Intermittent bad gateway 504 from AWS load balancer


I am looking to have Traefik running in kubernetes on an AWS EC2 instance.
It is behind an AWS loadbalancer.

Traefik is exposed via a nodeport, e.g. 30080, and passes connections to the service containers; including an nginx instance, a nodejs instance, and a containous/whoami instance.

Traefik is setup to forward requests by host to the 3 services. For testing I have a set of host names pointed at the loadbalancer, and another set pointed at the EC2 public ip directly.

If i connect to the AWS loadbalancer, sometimes it works fine, sometimes I get "bad gateway 504 errors".
All 3 services exhibit the same intermittent behaviour.

If i connect to the EC2 instance on port 30080 directly it always works fine.

When i get the 504's from the AWS loadbalancer, nothing shows up in the traefik logs at all. (except the periodic healthchecks from the loadbalancer.)
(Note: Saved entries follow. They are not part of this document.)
Estimated by a model fitted to DFT

With estimated HSE06, we obtain for antisite O on the Hf sublattice next to an O-site vacancy in baddeleyite-type HfO₂ a binding energy (positive if they attract) (O_Hf(0) + v_O(+2) → O_Hf–v_O(+2)) of 1.26 eV.
With surrogate HSE06, we obtain for a B-for-Si substitution next to interstitial Cl in 4H-SiC a binding energy (positive if they attract) (Fermi level at the conduction band's bottom) of 0.38 eV.
With ML-estimated HSE06, we obtain for a Sc-for-Ga substitution next to interstitial Cu in GaN a binding energy (positive if they attract) (Sc_Ga(0) + Cu_i(+2) → Sc_Ga–Cu_i(+2)) of 0.28 eV.
Calculations on a Fe-for-Ge substitution next to a Zn-for-Ge substitution in zinc-blende SiGe (long-range-ordered alloy) with ML-estimated HSE06 (remark: shallow levels aren't counted) yield a transition level above valence band (0/-1) of 0.1 eV.
Calculations on a B-for-Al substitution next to a Na-for-Al substitution in AlN with surrogate HSE06 (remark: shallow levels aren't counted) yield a transition level above valence band (+2/+1) of 0.13 eV.
With ML-HSE06, we obtain for a W-for-Zr substitution next to interstitial F in monoclinic ZrO₂ (space group P2₁/c) a binding energy (positive if they attract) (W_Zr(+1) + F_i(-1) → W_Zr–F_i(0)) of 0.4 eV.
With ML-estimated r2SCAN, we obtain for interstitial Sn (Snᵢ) diffusion in θ-Al₂O₃ (space group C2/m) (q=+2) a migration barrier of 1.23 eV.
With estimated HSE06, we obtain for interstitial C next to interstitial Cu in Si (remark: shallow levels aren't counted) a transition level above valence band (0/-1) of 0.8 eV.
Calculations on a Cl-for-N substitution next to a N interstitial in h-BN with ML-estimated HSE06 (remark: shallow levels aren't counted) yield a transition level below conduction band (0/-1) of 1.8 eV.
With ML-predicted HSE06, we obtain for interstitial Zn (Znᵢ) diffusion in diamond-cubic C (space group Fd3̄m) (q=+2) a migration barrier of 1.38 eV.
With estimated HSE06, we obtain for a B-for-Si substitution next to a C-for-Si substitution in β-Si₃N₄ a binding energy (positive if they attract) (Fermi level at mid-gap) of 0.07 eV.
With surrogate HSE06, we obtain for a N-for-O substitution next to a Sr-for-Ga substitution in monoclinic Ga₂O₃ a binding energy (positive if they attract) (N_O(+2) + Sr_Ga(0) → N_O–Sr_Ga(+2)) of 1.63 eV.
Estimated by a model fitted to DFT

At the ML-DFT (r2SCAN) level, vacancy-mediated vanadium diffusion on the gold sublattice in fcc gold shows a migration barrier of 0.58 eV.
According to ML-estimated hybrid DFT (HSE06), the B_Hf–Na_i pair in zircon-type hafnium silicate has a pairing energy (B_Hf^{2-} + Na_i^{-} → (B_Hf–Na_i)^{3-}, > 0 is attractive) of 2.09 eV.
According to ML-estimated hybrid DFT (HSE06), the C_O–La_Be pair in bromellite (beryllium oxide) (remark: shallow levels aren't counted) has a (3+/4+) charge transition level above the VBM of 0.8 eV.
At the ML-hybrid DFT (HSE06) level, the Ge_C–Ge_Si pair in zincblende silicon carbide shows a pairing energy (Fermi level at the conduction band minimum, > 0 is attractive) of -0.13 eV.
According to surrogate hybrid DFT (HSE06), the Ag_Zr–N_i pair in monoclinic zirconia (P21/c, No. 14) has a pairing energy (Fermi level in the middle of the gap, > 0 is attractive) of 1.63 eV.
At the ML-hybrid DFT (HSE06) level, the I_O–N_i pair in anatase (titanium dioxide) (remark: shallow levels aren't counted) shows a (0/2+) charge transition level above the VBM of 2.3 eV.
At the ML-estimated hybrid DFT (HSE06) level, the Fe_Al–Nb_Al pair in α-alumina (remark: shallow levels aren't counted) shows a (0/+) charge transition level above the VBM of 4.1 eV.
At the ML-estimated hybrid DFT (HSE06) level, Si on N's site next to interstitial Mn in beta-Si3N4 (P63/m) (remark: shallow levels aren't counted) shows a (3+/4+) charge transition level above the VBM of 0.03 eV.
According to surrogate hybrid DFT (HSE06), the Be_La–Si_La pair in A-type lanthanum oxide (remark: shallow levels aren't counted) has a (3−/2−) charge transition level above the VBM of 5.01 eV.
According to ML-predicted hybrid DFT (HSE06), the P_Si–Se_O pair in zircon (ZrSiO4) (remark: shallow levels aren't counted) has a (2+/3+) charge transition level above the VBM of 0.81 eV.
According to ML-predicted hybrid DFT (HSE06), the P_Zr–Fe_i pair in ordered Hf0.5Zr0.5O2 (Pc, No. 7) (ordered alloy phase) has a pairing energy (Fermi level in the middle of the gap, > 0 is attractive) of 0.74 eV.
According to estimated hybrid DFT (HSE06), Cl on O's site next to interstitial Co in Cu2O (Pn-3m) has a pairing energy (Cl_O^{0} + Co_i^{+} → (Cl_O–Co_i)^{+}, > 0 is attractive) of 0.58 eV.
According to surrogate hybrid DFT (HSE06), C on Sn's site next to interstitial H in α-SnO (P4/nmm) has a pairing energy (Fermi level in the middle of the gap, > 0 is attractive) of 1.37 eV.
According to ML-hybrid DFT (HSE06), the B_Ge–Hf_Ge pair in alpha-germanium has a pairing energy (B_Ge^{-} + Hf_Ge^{0} → (B_Ge–Hf_Ge)^{-}, > 0 is attractive) of 0.26 eV.
At the estimated hybrid DFT (HSE06) level, the Fe_Ti–Li_i pair in tetragonal strontium titanate shows a pairing energy (Fe_Ti^{0} + Li_i^{+} → (Fe_Ti–Li_i)^{+}, > 0 is attractive) of 0.15 eV.
At the ML-predicted hybrid DFT (HSE06) level, the Si_Ge–Fe_i pair in tetragonal germanium dioxide shows a pairing energy (neutral defects, > 0 is attractive) of 0.14 eV.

Surrogate-model predictions

crystal, theory, work of separation [J/m2]
P6/mmm NbAu2(10-11) on P-3m1 PtSe2(0001), surrogate r2SCAN+rVV10, 1.17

Surrogate-model predictions

Calculations on a molybdenum–aluminum defect pair (Mo_Cu–Al_Cu) in cuprite Cu₂O with ML-hybrid DFT (HSE06) (remark: shallow levels aren't counted) yield a charge-state transition level (2+/1+) referenced to the VBM of 0.86 eV.

Calculations on B on C's site next to Te on C's site in 4H-SiC [P63mc] with estimated hybrid DFT (HSE06) (remark: shallow levels aren't counted) yield a charge-state transition level (1+/1-) referenced to the VBM of 2.74 eV.

With ML-hybrid DFT (HSE06), we obtain for a nitrogen–gallium defect pair (Nᵢ–Ga_Al) in sapphire (Al₂O₃) (remark: shallow levels aren't counted) a charge-state transition level (2+/1+) referenced to the VBM of 1.55 eV.

With ML-hybrid DFT (HSE06), we obtain for an iron–tin defect pair (Feᵢ–Sn_Ge) in zinc-blende Si₀.₅Ge₀.₅ (ordered alloy phase) (remark: shallow levels aren't counted) a charge-state transition level (1+/0) referenced to the VBM of 0.53 eV.

With estimated hybrid DFT (HSE06), we obtain for a rhenium–iron defect pair (Re_W–Fe_W) in 2H-WSe₂ (remark: shallow levels aren't counted) a charge-state transition level (1+/1-) referenced to the VBM of 0.64 eV.

With surrogate hybrid DFT (HSE06), we obtain for a cobalt–barium defect pair (Coᵢ–Ba_Zr) in monoclinic ZrO₂ (remark: shallow levels aren't counted) a charge-state transition level (3+/2+) referenced to the VBM of 0.96 eV.

With ML-estimated hybrid DFT (HSE06), we obtain for a copper–chlorine defect pair (Cuᵢ–Cl_O) in β-Ga₂O₃ (remark: shallow levels aren't counted) a charge-state transition level (2+/0) referenced to the VBM of 3.68 eV.

With ML-hybrid DFT (HSE06), we obtain for a pair made of a vanadium interstitial and a fluorine interstitial in C-type Sc₂O₃ (remark: shallow levels aren't counted) a charge-state transition level (2+/1+) referenced to the VBM of 2.68 eV.

Calculations on a cobalt–carbon defect pair (Coᵢ–C_Al) in 2H-AlN with estimated hybrid DFT (HSE06) (remark: shallow levels aren't counted) yield a charge-state transition level (3-/4-) referenced to the VBM of 5.45 eV.

With estimated hybrid DFT (HSE06), we obtain for a potassium–lanthanum defect pair (Kᵢ–La_Si) in sinoite (Si₂N₂O) (remark: shallow levels aren't counted) a charge-state transition level (2+/1+) referenced to the VBM of 0.27 eV.

Calculations on a titanium–phosphorus defect pair (Ti_Hf–P_Hf) in o-HfO₂ [#29] with estimated hybrid DFT (HSE06) (remark: shallow levels aren't counted) yield a charge-state transition level (2+/1+) referenced to the VBM of 0.55 eV.

Calculations on a germanium–fluorine defect pair (Ge_Ti–F_O) in rutile TiO₂ [#136] with ML-predicted hybrid DFT (HSE06) (remark: shallow levels aren't counted) yield a charge-state transition level (1+/0) referenced to the VBM of 3.08 eV.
Rough figures, taken from calculations and perturbed at random.

The approximate HSE06 prediction for the pair binding energy (n-type limit, E_F = E_c, positive = bound) of Sc on Hf's site next to W on Hf's site in monoclinic HfO2 (P21/c) (remark: some electrons of W_Hf(-3) may be the host's own) is -0.5 eV.
In approximate HSE06, the impurity energy at the interface relative to the Ge interior associated with the Ge/Si(111) heterojunction with Se on an interfacial Ge or Si site (1.95×10¹⁴/cm²) is about -0.17 eV.
Modelling Na as an interstitial at the interface of Si0.75Ge0.25 on Si(110) (1.19×10¹⁴ per cm²) (remark: the alloy is an ordered stand-in) with approximate HSE06, one finds that the E(impurity in Si0.75Ge0.25) − E(impurity in Si) is -0.10 eV.
Note that the approximate r2SCAN+rVV10 interfacial work of separation for fcc platinum(111)/cubic thorium mononitride (111) is 6.1 J/m2.
Note that the approximate HSE06 E(2+/1+) - E_VBM for the (Ti_Al–O_N) defect complex in AlN is about 1.61 eV.
At the approximate r2SCAN level, the E(1-/2-) - E_VBM for the (Be_B–Be_B) defect complex in BN (F-43m) is 1.09 eV.
Estimates for ideal, clean interfaces

Q: What does ML-predicted r2SCAN+rVV10 give for fcc Pb(100) on top of monoclinic TaAs2(10-1)?
A: The work of separation per unit area is 0.91 J/m^2.

Task: estimate the ML-predicted r2SCAN+rVV10 result for cubic CdSe(110) on top of antifluorite Mg2Si(110).
Answer: work of separation per unit area 1.43 J/m^2

Task: estimate the ML-predicted r2SCAN+rVV10 result for rhombohedral KErS2(10-14) on top of tetragonal BaTiO3(110).
Answer: work of separation per unit area 0.81 J/m^2

Task: estimate the ML-predicted r2SCAN+rVV10 result for tetragonal Mo3B2(110) on top of orthorhombic RuGa2(010) (remark: this method failed a lab check: work of separation).
Answer: work of separation per unit area 4.16 J/m^2

Task: estimate the ML-predicted r2SCAN+rVV10 result for tetragonal Ni3P(110) on top of orthorhombic TiGe2(001).
Answer: work of separation per unit area 2.71 J/m^2

Q: What does ML-predicted r2SCAN+rVV10 give for bcc W(110) on top of cubic TlBr(110) (remark: this method failed a lab check: work of separation)?
A: The work of separation per unit area is 1.13 J/m^2.

Q: What does ML-predicted r2SCAN+rVV10 give for P4/mmm TiAlN2(001) [rock salt (100)] on I-42m NiSi3P4(102) (remark: this method failed a lab check: work of separation)?
A: The work of separation per unit area is 1.94 J/m^2.

Task: estimate the ML-predicted r2SCAN+rVV10 result for tetragonal TiAl(001) on top of tetragonal MnAl(001).
Answer: work of separation per unit area 5.01 J/m^2

Q: What does ML-predicted r2SCAN+rVV10 give for orthorhombic Au2O3(010) on top of orthorhombic AlInN2(100) [wurtzite (11-20)]?
A: The work of separation per unit area is 2.97 J/m^2.

Task: estimate the ML-predicted r2SCAN+rVV10 result for orthorhombic CaAg(010) on top of tetragonal CoPt(101).
Answer: work of separation per unit area 2.67 J/m^2

Task: estimate the ML-predicted r2SCAN+rVV10 result for orthorhombic BaBr2(001) on top of cubic CdSe(111)A.
Answer: work of separation per unit area 0.4 J/m^2

Q: What does ML-predicted r2SCAN+rVV10 give for cubic Laves phase PrPt2(100) on top of cubic CoSi2(110)?
A: The work of separation per unit area is 3.41 J/m^2.

Task: estimate the ML-predicted r2SCAN+rVV10 result for Fd-3m SrPd2(111) on Pm-3m YPt3(111).
Answer: work of separation per unit area 2.89 J/m^2

Q: What does ML-predicted r2SCAN+rVV10 give for I-42d MgSiAs2(100) on F-43m InP(110)?
A: The work of separation per unit area is 1.02 J/m^2.

Task: estimate the ML-predicted r2SCAN+rVV10 result for cubic CoSi(111) on top of hexagonal LiPd(10-10).
Answer: work of separation per unit area 3.25 J/m^2

Q: What does ML-predicted r2SCAN+rVV10 give for Fm-3m NdSb(100) on I4/mcm W5Si3(100)?
A: The work of separation per unit area is 1.85 J/m^2.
Approximate values: calculated results with some random noise added.

The value we adopt for the approximate r2SCAN (VASP, relaxed) impurity segregation energy from the bulk of Sn for Si in plane 4 (site 2, with 4 Si as neighbours) at a contact of amorphous Ti0.33(Si,Ge)0.67 on Si0.5Ge0.5, sample 3 is about 0.2 eV.
In approximate r2SCAN (Ansatz, on VASP's structure, k points: 4), the impurity segregation energy from the bulk associated with the sulfur interstitial at site 1 (1 Ti, 3 Ge and 2 Si neighbours) in an amorphous Ti0.50(Si,Ge)0.50 contact layer on Si0.5Ge0.5 (sample 3) is -2.23 eV.
Approximate r2SCAN+rVV10 with HSE06 band edges valence-band offset (In2Se3-oct minus ZrNCl) for ZrNCl on In2Se3-oct (remark: this method failed a lab check: barrier for holes): 0.5 eV.
Density functional theory with approximate HSE06 puts the migration barrier in the (0 0 1) plane for boron hopping between interstitial positions in tetragonal zirconia (P42/nmc, triply positive) (remark: With this defect the whole of the smaller supercell can distort from the tetragonal structure, and fall in r2SCAN by 0.2 eV) at 1.17 eV.
For the valence-band offset (Hg0.625Zn0.375S minus MgS) for Hg0.625Zn0.375S/MgS on ZnSe(001), the approximate HSE06 + spin-orbit coupling value is 1.46 eV.

Estimated by a model fitted to DFT

At the ML-r²SCAN+rVV10 level, the rhombohedral PdCoO2(01-15)/B20 PdGa(100) interface shows an ideal work of separation (W_sep) of 2.46 J/m2.

At the ML-r²SCAN+rVV10 level, Pm-3m LaSn3(100) on Fm-3m HfN(100) shows an ideal work of separation (W_sep) of 1.66 J/m2.

At the ML-r²SCAN+rVV10 level, the tetragonal Sr2TiO4(001)/tetragonal AlInAs2(001) [zincblende (100)] interface shows an ideal work of separation (W_sep) of 0.82 J/m2.

At the ML-r²SCAN+rVV10 level, Ga(010) deposited on TiSi-terminated Mn5Si3-type Ti5Si3(10−11) (remark: this method has passed no lab check, and failed one on pairs that react) shows a separation work of 2.8 J/m2.

According to ML-r²SCAN+rVV10, Pbam Ru5Si3(010) on I4/mcm Hf2Si(211) has an ideal work of separation (W_sep) of 4.79 J/m2.

At the ML-r²SCAN+rVV10 level, P63/mmc V2GaC(0001) on Cmcm ZrGe2(021) shows an ideal work of separation (W_sep) of 3.97 J/m2.

At the ML-r²SCAN+rVV10 level, P6/mmm AlB2(0001) on Pnma Ni2Ge(100) shows an ideal work of separation (W_sep) of 3.09 J/m2.

At the ML-r²SCAN+rVV10 level, the cubic Mo3Ge(100)/α-GaGeTe(0001) interface (remark: this method failed a lab check: work of separation) shows an ideal work of separation (W_sep) of 1.46 J/m2.

At the ML-r²SCAN+rVV10 level, the tetragonal Sn(100)/hexagonal ZnO(11-20) interface (remark: this method failed a lab check: work of separation) shows an ideal work of separation (W_sep) of 0.93 J/m2.

At the ML-r²SCAN+rVV10 level, the CrB-type NiB(111)/tetragonal YSi2(101) interface shows an ideal work of separation (W_sep) of 2.44 J/m2.

According to ML-r²SCAN+rVV10, the cubic ZrRh3(110)/fcc Th(110) interface has an ideal work of separation (W_sep) of 4.96 J/m2.

At the ML-r²SCAN+rVV10 level, the orthorhombic PtO2(010)/orthorhombic LaGaO3(001) interface shows an ideal work of separation (W_sep) of 2.73 J/m2.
However they are worded, all statements below give machine-learned estimates of the named method's results, not calculations or measurements. Some random noise has been added.

The value we adopt for the ML-estimated HSE association energy (energy cost of separating the pair) for neutral pair from neutral constituents of interstitial F next to interstitial Pd in diamond-cubic Ge (Fd-3m) is about 1.0 eV.
ML-estimated HSE predicts the E_bind for neutral pair from neutral constituents (isolated defects minus complex) for the Re-Ta pair (Re_Ge–Ta_Si) in zinc blende SiGe (an ordered alloy) to be 2.4 eV.
Applied to interstitial Co next to interstitial F in zinc-blende SiGe (F-43m, an ordered alloy), ML-estimated HSE gives the binding energy (positive if they attract) (between neutral defects) as 0.7 eV.
Next is a cluster of two Be and one Te substituted next to a vacancy in α-germanium, where ML-estimated HSE puts the cluster binding energy (isolated neutral vacancy and dopants minus the neutral cluster) at 3.8 eV.
Method: ML-estimated HSE; property: incremental binding energy (separate cluster and interstitial minus the combined complex, all neutral); structure: the complex formed when an extra Au atom between lattice sites joins the vacancy-dopant cluster Bi3V in diamond-cubic Ge (Fd-3m); value: 2.09 eV.
In the ML-estimated HSE description of a substitutional vanadium impurity at the Ge site adjacent to vanadium in an interstitial position in zinc-blende SiGe (F-43m, ordered arrangement of the alloy atoms), the binding energy (positive if they attract) (between neutral defects) is 1.7 eV.
Q: What is the ML-estimated HSE binding energy (positive if they attract) (between neutral defects) for the chromium-aluminum pair (Cr_Ge–Alᵢ) in α-germanium? A: 2.0 eV.
Going by ML-estimated HSE, the binding energy of the complex (positive if bound) for neutral pair from neutral constituents for N on Ge's site next to Ni on Ge's site in diamond-cubic Ge (Fd-3m) should be about 1.5 eV.
System: the Te2V complex in diamond-cubic Ge (Fd-3m); functional: ML-estimated HSE; total complex binding energy (summed formation energies of the neutral constituents minus that of the neutral cluster): 5.0 eV.
When the Cu_Ge–Ag_i complex in zinc blende SiGe (chemically ordered alloy) is treated with ML-estimated HSE, the complex binding energy for neutral pair from neutral constituents (positive if bound) is 1.3 eV.
For the Ru$_\text{i}$-Sc$_\text{i}$ associate in zinc-blende Si$_{0.5}$Ge$_{0.5}$ (ordered alloy phase), the binding energy (positive if they attract) (between neutral defects) at the ML-estimated HSE level of theory is 1.4 eV.
Neither calculated nor measured, every value below is a machine-learned model's estimate of what the named method would find. Some random noise has been added.

The entry for the Na-H pair (Na_N–H_i) in sinoite (Si2N2O) records the ML-HSE06 hybrid DFT association energy (neutral pair from neutral constituents, energy cost of separating the pair) as 4.24 eV.
ML-HSE06 hybrid DFT predicts the binding energy (positive if they attract) (between neutral defects) for P on C's site next to vanadium on C's site in C (Fd-3m) to be 1.4 eV.
Checked the ML-HSE06 hybrid DFT complex binding energy (neutral defects, positive if bound) for a nearest-neighbor Se_Si–N_i pair in zinc-blende Si0.5Ge0.5 (ordered alloy) and got 1.1 eV.
Property: segregation energy (best interface site versus semiconductor bulk, negative values favour pile-up); system: Ge substituting for Si at the interface of silicon(001) with an overlayer of scandium (remark: an idealized interface); ML-r2SCAN meta-GGA value: about -0.75 eV.
For the platinum(001)/titanium dioxide (100) (rutile type) stack with B at 3.7 atoms per nm² between the layers (remark: not checked against measurements), ML-r2SCAN meta-GGA gives the work of separation as 0.3 J/m2.
Machine-learning estimates, not calculations

{"formula": "Pm-3m BaNbO3(110) on Cmcm YGe(111)", "xc": "ML-estimated r2SCAN+rVV10", "work of separation [J/m²]": 1.49}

Estimated by a model fitted to DFT

We ran estimated HSE06 on the (Cr_i + F_i) complex in cubic diamond (C) and found that its complex binding energy (neutral pair from neutral constituents, positive if bound) is 6.05 eV.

Machine-learning estimates, not calculations

Compound, Space group, System, Method, Binding energy Eb (positive means attraction) for neutral defects [eV]
theta-Al2O3, C2/m, In on Al's site next to Mg on Al's site, ML-predicted HSE06 hybrid DFT, 0.15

Everything I've read seems to suggest that it's related to http keep alive. The AWS loadbalancer is set to the default 60 seconds. And the AWS docs suggest that that backend needs to have keep alive set slightly longer than this.

Q1 - Am I on the right track? I cannot find any keep alive settings in traefik. What are the defaults? Can I set them / how do i set them?

Q2 - Should SSL termination be done at the aws loadbalancer or at traefik? I've tried both ways (using an HTTP/HTTPS loadbalancer with AWS certificates pointing at traefik nodeport 30080; and using a classic TCP loadbalancer proxying 80 to 30080 and 443 to 30443 with traefik doing acme certs; and I had it working both ways, but both ways exhibited the same intermittent bad gateway 504 issues.